BACH C.P.E., Flute Concerto in D Minor

It wasn’t until the Bach revival movement in the early 19th century—of Johann Forkel’s Bach biography of 1802, and Felix Mendelssohn’s performance of the St Matthew Passion in 1829—that the name Bach began to mean J.S., rather than C.P.E. This Bach, his second surviving son, was a prolific composer, who, in 1740, gained employment at the court of Frederick the Great in Berlin as a harpsichordist. 

 

C.P.E. Bach is one of those composers who falls between the cracks of periodised musical history.
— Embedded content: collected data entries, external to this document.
These calculated values have been blurred a little, so none is exact

cubic BN, Mg_B-V_B pair
functional: approximate HSE06
remark: Mg_B–v_B can rearrange into a lower defect
charge-conserving binding energy for Mg_B(-1) + v_B(0) → Mg_B–v_B(-1): 0.61 eV

ferroelectric orthorhombic HfO2, complex of C in place of one O atom and a C atom occupying an O site
functional: approximate HSE06
remark: a level of C_O–C_O may be missing
fixed-charge binding energy (q = +2): 5.7 eV

Hf0.5Zr0.5O2 in hafnia's polar orthorhombic form, with Hf and Zr in alternate (001) planes, Ti at a site normally held by Hf and N at a site normally held by O side by side
functional: approximate HSE06
defect-pair binding energy for N_O(-1) + Ti_Hf(-1) → N_O–Ti_Hf(-2): 0.1 eV

beta-Si3N4, C_N substitution paired with an extra, interstitial H atom
functional: approximate HSE06
binding energy at E_F = mid-gap: 2 eV

zircon (ZrSiO4), lanthanum on the zirconium site beside an Al_Si substitution
functional: approximate HSE06
binding energy (Fermi level at mid-gap): -0.54 eV

bixbyite In2O3, Hf on In's site next to a vacancy of O
functional: approximate HSE06
binding energy at E_F = the host's own trapped hole's level: -0.92 eV

InGaZnO4 (P2/m), nearest-neighbour configuration of Al at a site normally held by Zn and a vacancy on the Zn sublattice, an ordered alloy
functional: approximate HSE06
binding energy associated with Al_Zn(+1) + v_Zn(-2) → Al_Zn–v_Zn(-1): 0.42 eV

cuprite Cu2O, complex of Cl at a site normally held by O and the N-on-O substitution at nearest-neighbour separation
functional: approximate HSE06
remark: Cl_O–N_O can rearrange into a lower defect
binding energy (attraction positive) for Cl_O(+1) + N_O(0) → Cl_O–N_O(+1): 0.63 eV

bulk 2H-MoS2, nearest-neighbour configuration of F substituting for S and Cl on the S sublattice
functional: approximate HSE06
fixed-charge binding energy for Cl_S(0) + F_S(0) → Cl_S–F_S(0): 0.24 eV

diamond-cubic Ge (Fd-3m), B occupying one Ge site in the first coordination shell of a vacant Ge site
functional: approximate HSE06
binding energy for B_Ge(-1) + v_Ge(-1) → B_Ge–v_Ge(-2): -0.19 eV

4H-SiC, P_Si-C_i pair
functional: approximate HSE06
binding energy (positive if they attract) (P_Si(+1) + C_i(-1) → P_Si–C_i(0)): 1.58 eV

tetragonal SrTiO3 (I4/mcm), complex of fluorine on the oxygen site and a Nb_Ti substitution
functional: approximate HSE06
remark: sensitive to the host's soft mode; the perfect host can distort, which the reference lacks
charge-neutral pair binding energy: -0.3 eV

fluorite CaF2, La on the Ca site paired with a V_F vacancy
functional: approximate HSE06
fixed-charge binding energy (q = -1): 1.08 eV

wurtzite GaN, Al on Ga's site next to O on N's site
functional: approximate HSE06
neutral binding energy: -0.39 eV

wurtzite BeO (P63mc), B replacing a Be atom paired with a H_i interstitial
functional: approximate HSE06
binding energy (positive if they attract) (between neutral defects): 4.55 eV

α-quartz SiO2, C at an O site next to an extra, interstitial Na atom
functional: approximate HSE06
remark: the host may rearrange around Na_i(-1)
binding energy (positive if they attract) (Fermi level at the conduction band's bottom): 1.31 eV

wurtzite ZnO (P63mc), nearest-neighbour pair of S at a site normally held by O and N substituting for O
functional: approximate HSE06
remark: N_O–S_O can rearrange into a lower defect
binding energy with the Fermi level at the conduction band's bottom: -0.28 eV

diamond cubic Si, Pt on Si's site next to Sb on Si's site
functional: approximate HSE06
stabilization energy of the pair in Pt_Si(-1) + Sb_Si(+1) → Pt_Si–Sb_Si(0): 0.26 eV

zinc-blende GaP (F-43m), O at a P site next to a V_Ga vacancy
functional: approximate HSE06
remark: v_Ga can rearrange into a lower defect
binding energy evaluated at the conduction band's bottom: 1.19 eV

alpha-SnO (P4/nmm), Ga_Sn-K_Sn complex
functional: approximate HSE06
stabilization energy of the pair in Ga_Sn(-1) + K_Sn(-1) → Ga_Sn–K_Sn(-2): -0.21 eV

β-Ga2O3, complex of Ca replacing a Ga atom and Ge on the Ga site
functional: approximate HSE06
binding energy for Ca_Ga(-1) + Ge_Ga(+1) → Ca_Ga–Ge_Ga(0): 0.53 eV

monoclinic ZrO2, Si on the Zr sublattice as a nearest neighbour of N on the O sublattice
functional: approximate HSE06
stabilization energy of the pair in N_O(+2) + Si_Zr(0) → N_O–Si_Zr(+2): 1.59 eV

hafnon, HfSiO4, Al_Si substitution paired with a Si_Hf substitution
functional: approximate HSE06
remark: Al_Si–Si_Hf can rearrange into a lower defect
binding energy of the -1 complex: 0.51 eV

corundum (Al2O3), Ti replacing an Al atom paired with a H_i interstitial
functional: approximate HSE06
reaction energy gain for Ti_Al(+1) + H_i(+1) → Ti_Al–H_i(+2): -0.53 eV

2H-WSe2, Mo substituting for W and the P_Se substitutional defect on neighbouring sites
functional: approximate HSE06
charge-conserving binding energy for Mo_W(0) + P_Se(-1) → Mo_W–P_Se(-1): 0.29 eV

Si2N2O (Cmc21), complex of O at a N site and O replacing a N atom
functional: approximate HSE06
remark: the host may rearrange around O_N–O_N(0)
binding energy (positive if they attract) (between neutral defects): 1.82 eV

cubic Sc2O3, vacancy on the scandium site beside zirconium at a scandium site
functional: approximate HSE06
remark: the host may rearrange around Zr_Sc–v_Sc(+2); the host may rearrange around v_Sc(+1)
association energy for Zr_Sc(+1) + v_Sc(+1) → Zr_Sc–v_Sc(+2): 0.28 eV

zinc-blende GaAs, Si at a site normally held by As adjacent to Cu occupying one Ga site
functional: approximate HSE06
remark: Cu_Ga–Si_As can rearrange into a lower defect
fixed-charge binding energy (q = -3): -0.55 eV

C (Fd-3m), Mg-on-C substitution in the first coordination shell of the B_C substitutional defect
functional: approximate HSE06
fixed-charge binding energy for B_C(-1) + Mg_C(+1) → B_C–Mg_C(0): 1.57 eV

rhombohedral LaAlO3, one Mg atom in place of a host Al atom and the Mg-on-Al substitution on neighbouring sites
functional: approximate HSE06
remark: the host may rearrange around Mg_Al–Mg_Al(+1)
fixed-charge binding energy for Mg_Al(0) + Mg_Al(+1) → Mg_Al–Mg_Al(+1): 0.71 eV

wurtzite AlN (P63mc), complex of Hf replacing an Al atom and substitutional O on the N sublattice
functional: approximate HSE06
binding energy with pair and constituents neutral: 1.24 eV

zinc-blende InP (F-43m), C_P-V_P pair
functional: approximate HSE06
complex binding energy, C_P(-1) + v_P(+1) → C_P–v_P(0): -0.03 eV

Yet, his influence is constantly understated, perhaps because his most influential work was not a composition, but an aesthetic treatise: On The True Art of Playing Keyboard Instruments, which was essential in shaping performance practices in the early Classical period. In particular, Philipp Emanuel was important in suggesting performers should align themselves emotionally with the music they are performing. (“A musician cannot move others unless he too is moved,” he wrote, such as in sad passages, where “the performer must languish and grow sad.”) He also helped codify some performance trends that we still come across today. “Ugly grimaces are, of course, inappropriate and harmful, but fitting expressions help the listener to understand our meaning,” he wrote. If you’ve ever remarked on why performers regularly perform with unsightly or unusual facial expressions, blame Philipp Emanuel! 

 

Bach was a prodigious composer both in the concerto form, and for the flute, a particularly popular instrument at the time—especially in the court of Frederick the Great—which Bach often rearranged existing concerti for. This concerto in D minor, written as early as 1747, is no different. Versions exist for harpsichord and flute, with contrasting scholarly arguments as to which came first. Spanning three movements—fast, slow, fast—the first is declamatory and technical, the second lilting (with liberal uses of ornamentation) and the third comes with a fluttering, nervous vitality. With its darting runs, juddering repetitions, crunching discords and loud ensemble exclamations, the concerto’s conclusion seems to prefigure some of the Sturm und Drang tempestuousness that Mozart and Haydn would deploy so effectively later that century.